◆ **QUESTIONS ON THE MATERIAL**:
1. In one or two sentences, please explain why the parity learning problem is believed to be quite difficult, according to the text on instances for learning the parity function.
2. Who suggested the problem described in the text on instances for learning the parity function?

# Instances for Learning the Parity Function

The following description is based on the original description of James Crawford which is available here from the DIMACS ftp-site.

These instances are a propositional versions of parity learning problems. This problem is believed to be quite difficult because it is self-reducible (i.e. any instance of the problem can be reduced to a collection of randomly distributed instances of the problem). The problem was suggested by Mike Kearns. Rob Schapire and Haym Hirsh helped with building the generator.

The files are named:

parn-i.cnf
where n is the number of variables in the original parity learning problem and i is just the instance number. There are five instances each with n=8, 16, and 32. All instances are satisfiable.

There are also files named:

parn-i-c.cnf
These are just compressed versions of the other files (using a simple polynomial time simplifier). Some algorithms work better on the compressed versions and some may work better on the uncompressed versions.

#### Informal Problem Statement

The general problem is to identify an unknown Boolean function given (potentially noisy) I/O samples of the function (and given the class of the function). A successful solution to this problem need not actually be the function that gave rise to the I/O samples, as long as the function that is returned as a solution satisfies some suitably low bound on the number of mistakes it makes on the samples.

◆ **DATA SEGMENT**:

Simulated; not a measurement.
{"formula": "Ta2FePtSn2", "space_group": "I-42d", "property": "point defect", "of": {"defect": "Sn vacancy"}, "method": {"name": "HSE06 supercell at one k-point, with the atoms held where r²SCAN left them after a search in PBEsol, and corrected for its size", "program": "VASP 6.6.1, with our DFT code for the band gap and the permittivities, and pydefect 0.10.1 for the correction"}, "notes": ["Charges from +2 to −4 were calculated, in a supercell of 60 atoms whose images lie 11.4 Å apart. There, at one mean-value k-point, away from Γ, VASP relaxed 18 defect structures with PBEsol, and then, with r²SCAN, the best at each charge that the defect held. A relaxation stops, often at its first step in the second functional, once it is predicted to gain under 4 meV more in the first or 8 meV in the second, and that gain is counted. One that runs out of steps may have up to 50 meV left. The size correction (after Kumagai and Oba) uses a static permittivity of 31 to 32 by axis.", "Each charge's spin was chosen at a k-point that splits degenerate levels, and in PBEsol unless another came close there, so a higher one may be the true one.", "HSE06 may make the gap of a non-magnetic compound of Fe far too wide, as it does pyrite's by over 1 eV, so levels may lie nearer one edge or both than is given.", "The remaining notes are on the crystal's structure and ground state.", "r²SCAN puts the magnetic metals Cr, Fe and Co too low in energy beside many of their compounds, so one that has been made can seem unstable, most of all where that element is among its competing phases.", "In an intermetallic compound, boride, carbide or silicide of a transition metal, the gap in r²SCAN can be too wide as well as too narrow."], "caution": "Some of these results are doubtful; see the notes after them.", "values": {"host_band_gap_eV": 1.4, "stable_charges": null, "transition_levels": [{"charges": "0/-1", "above_valence_band_eV": null, "below_conduction_band_eV": null}, {"charges": "-1/-2", "above_valence_band_eV": null, "below_conduction_band_eV": null}, {"charges": "-2/-3", "above_valence_band_eV": null, "below_conduction_band_eV": null}]}, "structure": {"cell": {"a": 6.107, "c": 12.094}, "sites": [["Ta", "8d", 0.2348, 0.25, 0.125], ["Fe", "4a", 0, 0, 0], ["Pt", "4b", 0, 0, 0.5], ["Sn", "8d", 0.7638, 0.25, 0.125]], "relaxed_in": "r²SCAN", "starting_structure": "a calculated one from the Open Quantum Materials Database"}, "ground_state": {"method": "r²SCAN", "program": "our DFT code", "energy_above_hull_meV_per_atom": 9, "magnetic_order": "none"}, "notes_on_the_results": {"notes": ["VASP then ran HSE06 on seven of the defect's structures and on the perfect cell, with the atoms held. Those are the states that were stable in r²SCAN or might become so, and the hybrid hasn't tested any other charge. The valence-band top is the perfect cell's highest level, moved by r²SCAN's step from its k-point to the true top, and the gap of 1.4 eV is HSE06's by our DFT code. These values leave out spin–orbit coupling, which narrows the ground state's gap by 0.05 eV.", "The study in r²SCAN has these doubts. A separate search, for the crystal's doping limits, found this defect lower, with a formation energy at the valence-band top of 4.54 eV at a charge of +3. So which charges are stable isn't settled, nor is any level or energy that this undercuts. The hybrid ran only on its structures, so a level beside a charge of +3 isn't settled here either.", "A charge of +1 isn't counted, since its last carriers may belong to the host, and stay near the defect only in so small a cell. But it may be a real state of the defect.", "As the Fermi level rises through the gap, the defect's charge seems to go from +1 to 0, then −1, then −2, then −3. (+1/0) isn't settled, and came out 0.64 eV above the valence-band top and 0.77 eV below the conduction-band bottom. (0/−1) isn't settled, and came out 0.75 eV above the valence-band top and 0.65 eV below the conduction-band bottom. (−1/−2) isn't settled, and came out 0.99 eV above the valence-band top and 0.41 eV below the conduction-band bottom. (−2/−3) isn't settled, and came out 1.02 eV above the valence-band top and 0.38 eV below the conduction-band bottom.", "Counting from the valence-band top, the study from r²SCAN's energies, in the same gap, has (0/−1) at 0.33 eV; (−1/−2) at 0.76 eV; (−2/−3) at 0.86 eV; (−3/−4) at 0.95 eV. Not all of that study's levels are settled.", "At a charge of 0, with two unpaired electrons, its 2 nearest Fe (at first 2.59 Å away) move about 0.05 Å outwards, its 2 nearest Pt (at first 2.69 Å away) move about 0.1 Å inwards, and its 5 nearest Ta (at first 2.88 to 3.05 Å away) move about 0.05 Å inwards. At a charge of −1, with three unpaired electrons, its 2 nearest Fe (at first 2.59 Å away) move about 0.05 Å outwards, its 2 nearest Pt (at first 2.69 Å away) move about 0.05 Å inwards, and its 5 nearest Ta (at first 2.88 to 3.05 Å away) move about 0.05 Å inwards. At a charge of +1, with one unpaired electron, its 2 nearest Fe (at first 2.59 Å away) move by under 0.05 Å on average, its 2 nearest Pt (at first 2.69 Å away) move about 0.1 Å inwards, and its 5 nearest Ta (at first 2.88 to 3.05 Å away) move by under 0.05 Å on average. At a charge of −2, with two unpaired electrons, its 2 nearest Fe (at first 2.59 Å away) move about 0.05 Å outwards, its 2 nearest Pt (at first 2.69 Å away) move about 0.1 Å inwards, and its 5 nearest Ta (at first 2.88 to 3.05 Å away) move about 0.1 Å inwards. At a charge of −3, with one unpaired electron, its 2 nearest Fe (at first 2.59 Å away) move about 0.05 Å outwards, its 2 nearest Pt (at first 2.69 Å away) move about 0.05 Å inwards, and its 5 nearest Ta (at first 2.88 to 3.05 Å away) move about 0.15 Å inwards.", "At a charge of +1, HSE06 leaves a force of 1.0 eV/Å, net of any in the perfect cell, on an atom, so that state might gain up to some tenths of an eV by relaxing.", "At a charge of +1, 0, −1, −2 and −3 the host's own atoms have taken moments in the hybrid, which the runs without spin lack. That can make it far too stable, so these levels and energies can't be trusted. This method has missed carriers that trap themselves on low-spin Co in its oxides, so it may miss one on Fe and Pt here, and a level near a band edge may in truth be deeper.", "In r²SCAN another spin lay about as low at a charge of −2. The hybrid wasn't run with that spin, so such a charge may be more stable than it seems here.", "The remaining notes are on the crystal's structure and ground state.", "The crystal lies 9 meV per atom above another structure of this formula, one from our own calculations in space group R3m."], "on_the_method": {"known_error": "This sort of defect wasn't checked systematically, but donors' levels deeper than 0.1 eV were 0.3 eV from measured ones on average, and anion vacancies' 0.5 eV."}}, "run_times": {"this_property": ["Our DFT code, r²SCAN single point (12 atoms, 75 k-points): 12 s on 4 vCPUs (AMD EPYC).", "Our DFT code, HSE06 single point with band energies (12 atoms, 75 k-points, bands at 3 k-points): 88 s on 16 vCPUs (AMD EPYC).", "Our DFT code, r²SCAN single point with band energies (12 atoms, 75 k-points, bands at 4 k-points): 9 s on 4 vCPUs (AMD EPYC).", "Our DFT code, r²SCAN DFPT Γ-point phonons, permittivity and Born charges with their ground state (12 atoms, 5×5×5 k-mesh, further k-points of its own for the field's response): 99 s on 16 vCPUs (AMD EPYC).", "pydefect, finite-size charge corrections, 28 runs: 2 to 3 s each on 4 vCPUs, summing to 68 s.", "Its runs, timed or not, include those on the perfect crystal, and the semilocal search for the defect's structures."]}}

◆ **SOLUTIONS TO THE PROBLEMS**:
1. It is believed to be quite difficult because it is self-reducible, meaning that any instance of the problem can be reduced to a collection of randomly distributed instances of the problem.

2. Mike Kearns